=== Problem requirements ===
From the text about a planned children's book on the National Circus School, list every means through which the narrator reports having "blustered my way into the institution".

Tag: ideas

  • Nature’s Way of Getting Books Written by Raquel Rivera

     A couple of years ago I was cycling around the ex-garbage dump that is the St-Michel Environmental Complex in Montreal North, collecting details for a scene in my novel.

    I pedaled across the street from the Complex’s Cirque du Soleil headquarters, and peered through the windows of the National Circus School. Inside was a highly padded gym-like space, full of pulleys and ropes – and some very fit teenagers. Not wanting to be taken for a peeping-creep, I dashed around to the front reception and asked if they offered tours.

    I attended the school’s open house the following week, hoping to gather useful tidbits to feather my scene’s nest. As it happens, I was also stepping into my next crazy-making topic of all-consuming passion: a creative non-fiction book for children, featuring the lives of students at the National Circus School. My next Great Idea.

    I surprised myself as I blustered my way into the institution through emails, meetings and follow-up proposals. They had a responsibility to share their story with the world, I insisted. The guilt-trip finally seemed to convince the school’s extremely busy (and intimidating) directors. They were swayed by my conviction: this was a Great Idea.

=== Provided records ===
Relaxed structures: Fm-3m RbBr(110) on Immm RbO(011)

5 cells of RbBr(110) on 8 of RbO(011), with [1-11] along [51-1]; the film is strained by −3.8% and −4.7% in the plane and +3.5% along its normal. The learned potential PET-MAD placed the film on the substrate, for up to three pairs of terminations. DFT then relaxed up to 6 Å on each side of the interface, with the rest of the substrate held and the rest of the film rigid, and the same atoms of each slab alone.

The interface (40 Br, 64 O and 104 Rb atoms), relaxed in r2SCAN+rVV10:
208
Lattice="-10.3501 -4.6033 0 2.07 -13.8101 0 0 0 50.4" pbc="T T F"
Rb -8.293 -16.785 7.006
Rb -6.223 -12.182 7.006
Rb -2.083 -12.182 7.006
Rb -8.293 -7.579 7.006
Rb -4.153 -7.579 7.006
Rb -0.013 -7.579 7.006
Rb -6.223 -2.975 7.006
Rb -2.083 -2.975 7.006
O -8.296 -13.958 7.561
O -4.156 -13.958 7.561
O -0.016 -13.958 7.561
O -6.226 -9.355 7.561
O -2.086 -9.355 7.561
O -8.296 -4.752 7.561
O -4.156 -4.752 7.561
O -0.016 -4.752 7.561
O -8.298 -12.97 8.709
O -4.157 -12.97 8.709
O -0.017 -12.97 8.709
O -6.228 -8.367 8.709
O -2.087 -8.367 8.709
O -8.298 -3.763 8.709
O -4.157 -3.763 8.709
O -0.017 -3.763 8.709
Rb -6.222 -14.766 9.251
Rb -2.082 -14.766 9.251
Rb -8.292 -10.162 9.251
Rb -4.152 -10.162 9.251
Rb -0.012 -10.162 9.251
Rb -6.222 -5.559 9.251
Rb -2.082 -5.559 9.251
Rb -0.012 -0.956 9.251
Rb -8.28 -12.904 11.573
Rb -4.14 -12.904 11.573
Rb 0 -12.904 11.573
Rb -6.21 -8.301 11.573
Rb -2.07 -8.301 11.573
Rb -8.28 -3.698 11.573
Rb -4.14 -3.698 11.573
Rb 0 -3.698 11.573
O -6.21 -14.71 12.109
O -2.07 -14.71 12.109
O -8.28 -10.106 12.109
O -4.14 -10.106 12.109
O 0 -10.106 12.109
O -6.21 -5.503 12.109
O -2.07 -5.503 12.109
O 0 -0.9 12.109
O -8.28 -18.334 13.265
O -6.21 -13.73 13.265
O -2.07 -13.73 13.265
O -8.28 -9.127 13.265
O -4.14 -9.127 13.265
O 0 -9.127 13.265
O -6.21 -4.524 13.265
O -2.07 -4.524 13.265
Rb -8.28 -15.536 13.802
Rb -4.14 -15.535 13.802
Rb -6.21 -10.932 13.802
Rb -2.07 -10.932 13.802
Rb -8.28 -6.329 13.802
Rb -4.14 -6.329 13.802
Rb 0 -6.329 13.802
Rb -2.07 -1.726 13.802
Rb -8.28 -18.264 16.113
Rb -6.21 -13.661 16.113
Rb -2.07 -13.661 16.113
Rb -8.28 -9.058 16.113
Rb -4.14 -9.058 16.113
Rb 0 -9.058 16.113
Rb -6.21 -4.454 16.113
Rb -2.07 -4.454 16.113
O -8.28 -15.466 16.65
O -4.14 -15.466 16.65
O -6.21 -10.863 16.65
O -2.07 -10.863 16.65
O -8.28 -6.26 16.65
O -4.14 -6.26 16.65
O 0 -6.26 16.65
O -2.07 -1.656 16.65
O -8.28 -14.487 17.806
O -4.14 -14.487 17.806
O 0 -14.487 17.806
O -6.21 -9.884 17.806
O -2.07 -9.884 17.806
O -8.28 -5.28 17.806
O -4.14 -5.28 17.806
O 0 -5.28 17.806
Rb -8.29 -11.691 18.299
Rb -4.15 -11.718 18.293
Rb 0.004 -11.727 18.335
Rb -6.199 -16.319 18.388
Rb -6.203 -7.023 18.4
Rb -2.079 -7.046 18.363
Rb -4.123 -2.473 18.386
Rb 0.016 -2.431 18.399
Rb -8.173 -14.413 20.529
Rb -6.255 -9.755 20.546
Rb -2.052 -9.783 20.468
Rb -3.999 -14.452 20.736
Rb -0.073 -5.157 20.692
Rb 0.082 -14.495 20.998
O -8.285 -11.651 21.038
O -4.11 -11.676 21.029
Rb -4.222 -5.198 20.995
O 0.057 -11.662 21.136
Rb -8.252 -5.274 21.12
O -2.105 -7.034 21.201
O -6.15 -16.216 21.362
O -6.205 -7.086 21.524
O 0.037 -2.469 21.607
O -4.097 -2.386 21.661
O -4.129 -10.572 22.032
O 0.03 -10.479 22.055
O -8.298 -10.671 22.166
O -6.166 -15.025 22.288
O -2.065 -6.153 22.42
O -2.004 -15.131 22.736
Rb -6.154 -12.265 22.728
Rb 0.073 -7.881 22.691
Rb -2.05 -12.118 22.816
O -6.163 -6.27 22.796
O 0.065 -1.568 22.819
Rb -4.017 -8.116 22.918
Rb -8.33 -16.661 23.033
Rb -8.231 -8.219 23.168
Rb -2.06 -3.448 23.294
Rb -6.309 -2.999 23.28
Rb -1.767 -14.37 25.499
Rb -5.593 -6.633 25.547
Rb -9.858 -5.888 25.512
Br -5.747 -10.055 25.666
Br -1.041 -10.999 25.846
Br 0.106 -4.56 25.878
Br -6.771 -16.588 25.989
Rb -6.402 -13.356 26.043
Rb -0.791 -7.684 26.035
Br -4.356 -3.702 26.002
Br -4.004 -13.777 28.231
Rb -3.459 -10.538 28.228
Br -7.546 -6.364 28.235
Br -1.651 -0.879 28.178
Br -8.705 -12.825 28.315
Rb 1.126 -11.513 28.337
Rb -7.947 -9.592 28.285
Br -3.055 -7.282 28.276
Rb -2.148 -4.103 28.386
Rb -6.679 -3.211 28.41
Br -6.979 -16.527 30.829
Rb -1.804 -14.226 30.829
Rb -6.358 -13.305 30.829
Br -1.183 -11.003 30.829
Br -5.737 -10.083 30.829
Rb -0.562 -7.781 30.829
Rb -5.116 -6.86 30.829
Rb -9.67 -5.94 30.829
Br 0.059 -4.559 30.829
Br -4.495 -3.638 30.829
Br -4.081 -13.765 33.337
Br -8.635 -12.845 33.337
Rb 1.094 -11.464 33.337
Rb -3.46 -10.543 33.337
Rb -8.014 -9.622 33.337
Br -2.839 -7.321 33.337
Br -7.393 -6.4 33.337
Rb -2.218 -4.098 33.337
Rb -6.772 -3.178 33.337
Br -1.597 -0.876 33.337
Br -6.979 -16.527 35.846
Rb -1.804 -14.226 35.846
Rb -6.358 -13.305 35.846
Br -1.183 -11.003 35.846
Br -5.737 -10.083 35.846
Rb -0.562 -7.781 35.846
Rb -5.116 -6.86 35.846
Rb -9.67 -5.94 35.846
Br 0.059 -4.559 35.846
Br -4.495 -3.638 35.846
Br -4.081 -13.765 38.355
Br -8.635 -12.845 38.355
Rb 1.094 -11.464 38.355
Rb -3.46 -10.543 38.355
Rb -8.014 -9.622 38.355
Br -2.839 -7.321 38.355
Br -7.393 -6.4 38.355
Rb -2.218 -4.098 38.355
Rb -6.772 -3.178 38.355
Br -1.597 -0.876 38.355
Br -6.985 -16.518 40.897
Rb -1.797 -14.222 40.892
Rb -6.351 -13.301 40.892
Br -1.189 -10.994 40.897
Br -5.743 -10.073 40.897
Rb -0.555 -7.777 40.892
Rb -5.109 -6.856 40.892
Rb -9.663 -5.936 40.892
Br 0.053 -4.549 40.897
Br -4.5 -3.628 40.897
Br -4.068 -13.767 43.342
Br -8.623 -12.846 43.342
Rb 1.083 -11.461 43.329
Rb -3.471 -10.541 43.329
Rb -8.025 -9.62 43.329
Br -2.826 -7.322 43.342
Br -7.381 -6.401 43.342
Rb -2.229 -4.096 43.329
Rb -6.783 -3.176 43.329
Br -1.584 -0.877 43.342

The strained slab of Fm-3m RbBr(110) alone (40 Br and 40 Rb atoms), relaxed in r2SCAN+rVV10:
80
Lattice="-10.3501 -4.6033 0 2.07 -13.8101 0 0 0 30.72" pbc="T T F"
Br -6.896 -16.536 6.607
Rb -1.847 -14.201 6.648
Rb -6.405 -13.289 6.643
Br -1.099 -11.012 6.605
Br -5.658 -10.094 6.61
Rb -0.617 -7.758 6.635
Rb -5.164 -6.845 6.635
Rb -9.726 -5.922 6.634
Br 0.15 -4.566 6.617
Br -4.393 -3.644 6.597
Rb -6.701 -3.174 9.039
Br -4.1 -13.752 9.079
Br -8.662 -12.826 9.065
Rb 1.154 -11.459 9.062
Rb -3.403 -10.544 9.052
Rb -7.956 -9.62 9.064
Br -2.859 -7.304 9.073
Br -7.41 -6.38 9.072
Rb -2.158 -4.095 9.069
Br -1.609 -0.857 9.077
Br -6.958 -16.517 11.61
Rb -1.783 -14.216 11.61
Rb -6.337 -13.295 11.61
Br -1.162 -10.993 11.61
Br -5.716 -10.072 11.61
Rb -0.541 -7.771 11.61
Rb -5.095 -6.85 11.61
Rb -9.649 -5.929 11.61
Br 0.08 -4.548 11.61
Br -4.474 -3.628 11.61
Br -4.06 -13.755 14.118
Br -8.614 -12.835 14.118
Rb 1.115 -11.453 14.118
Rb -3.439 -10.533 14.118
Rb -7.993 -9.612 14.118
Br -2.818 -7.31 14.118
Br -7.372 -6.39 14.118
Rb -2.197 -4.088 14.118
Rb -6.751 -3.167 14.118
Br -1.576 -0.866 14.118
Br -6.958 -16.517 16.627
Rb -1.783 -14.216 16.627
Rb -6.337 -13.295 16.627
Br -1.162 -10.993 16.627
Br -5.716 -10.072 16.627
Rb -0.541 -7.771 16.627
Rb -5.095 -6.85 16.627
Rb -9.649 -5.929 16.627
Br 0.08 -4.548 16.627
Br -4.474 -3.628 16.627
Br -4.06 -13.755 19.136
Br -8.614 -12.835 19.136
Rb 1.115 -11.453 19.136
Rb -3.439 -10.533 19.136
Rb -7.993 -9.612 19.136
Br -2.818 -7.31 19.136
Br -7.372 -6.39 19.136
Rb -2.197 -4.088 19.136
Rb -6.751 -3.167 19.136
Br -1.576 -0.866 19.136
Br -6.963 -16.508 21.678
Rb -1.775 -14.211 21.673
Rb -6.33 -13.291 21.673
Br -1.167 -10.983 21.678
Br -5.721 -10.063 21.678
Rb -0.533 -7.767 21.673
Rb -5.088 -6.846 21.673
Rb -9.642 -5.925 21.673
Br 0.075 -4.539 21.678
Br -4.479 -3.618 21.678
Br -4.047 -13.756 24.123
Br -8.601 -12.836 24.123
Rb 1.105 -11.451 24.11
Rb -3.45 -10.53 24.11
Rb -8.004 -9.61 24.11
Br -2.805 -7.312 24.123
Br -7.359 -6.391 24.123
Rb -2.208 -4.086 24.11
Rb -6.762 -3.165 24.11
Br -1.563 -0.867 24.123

=== Finished exercise ===
- emails
- meetings
- follow-up proposals